Sometimes the worst part of going away is coming back. I had a quick trip to California last week, Wednesday-Sunday, and returned early Monday morning on the redeye. Nick's class party was Monday, so I went to it on very little sleep. I did manage a shower beforehand, which was a very good thing. He was delighted to see me, and I didn't even mind that I got hamburger grease all over my top. (OK, I minded a little, especially since there was coffee all over the clothes I'd worn on the plane. But that's another story.) I didn't last too long at the party, but long enough to have a great conversation with his fabulous teacher, the one who thinks he's a gifted artist. (Nothing better than a teacher who thinks your kid's special.)
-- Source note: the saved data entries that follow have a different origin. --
[r2SCAN meta-GGA] SrCaGa2Sn2 (space group P63/mmc, #194): interband ε2 (0.5 eV) = 3.6, interband ε2 (0.75 eV) = 5.1, interband ε2 (1 eV) = 24, interband ε2 (1.25 eV) = 20, interband ε2 (1.5 eV) = 21, interband ε2 (2 eV) = 20
[r2SCAN meta-GGA] La2Rh4IrB4 (space group Fmmm, #69): absorption of a small sphere in water (400 to 700 nm) = 14 μm²/μm³, absorption of a small sphere in water (700 to 1350 nm) = 4.2 μm²/μm³
[r2SCAN meta-GGA] Cu2FeSnSe4 (copper iron tin selenide) (space group I-42m, #121): distance to the next valence band of its spin = 0.04 eV
[r2SCAN meta-GGA] Ca3Pd7P2 (space group Cmmm): elastic constant (C11) = 145 GPa, elastic constant (C12) = 100 GPa, elastic constant (C13) = 81.2 GPa, elastic constant (C22) = 161 GPa, elastic constant (C23) = 88.3 GPa, elastic constant (C33) = 127 GPa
HfNbS4 (P2/m, no. 10), Sb_Nb center, site fraction 1/4
functional: PBE+D3(BJ)
substitution energy: 2.47 eV

SnGe3Si2N8 (Pm, no. 6)
functional: BLYP+D3
theoretical width of the largest electronic gap close to E_F: 2.504 eV
theoretical HOMO-LUMO gap: 2.504 eV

{"formula": "Zn3NbAu4", "sg": "P4/mmm", "xc": "DFT (PBEsol)", "ρ [g/cm3]": 14.20, "⟨dNN⟩ [Å]": 2.738, "unit-cell parameter a [Å]": 2.966, "cell length c [Å]": 14.32, "average Zn-site bond length (12 nearest neighbors) [Å]": 2.802}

But the rest of the week has been tougher. There's a leak in our roof, and another in our car (it's only two years old! What gives?), and it's been raining a lot so this matters. And the house is a wreck--well, it was when I left, so it's hardly news--and I have to get back to work, and the kids need me, and Mark's glad I'm home so I can pick up some of the slack (well, he's glad period, but you know...). So anyway it's been hard, harder than it might have been if I'd stayed home.

And yet I'm glad I went. I went to the Children's Literature Assn. conference, which is always a good place to be: lots of people who take children's literature seriously and talk about it with enthusiasm. I heard a fabulous talk by Pam Munoz Ryan, which got me to buy two of her books, and had lots of interesting conversations, great food, etc. And at either end of the conference a visit with my sister and her terrific family, including my amazing nephew Ben (who calls me Ya-Bee, how great is that?). I gave a talk at the conference on Charlotte's Web and feminist theology and it went well enough that I'm pretty sure I can keep at this project for a while. So all that was good.

But it's tiring getting over jet lag and going on with your life at the same time.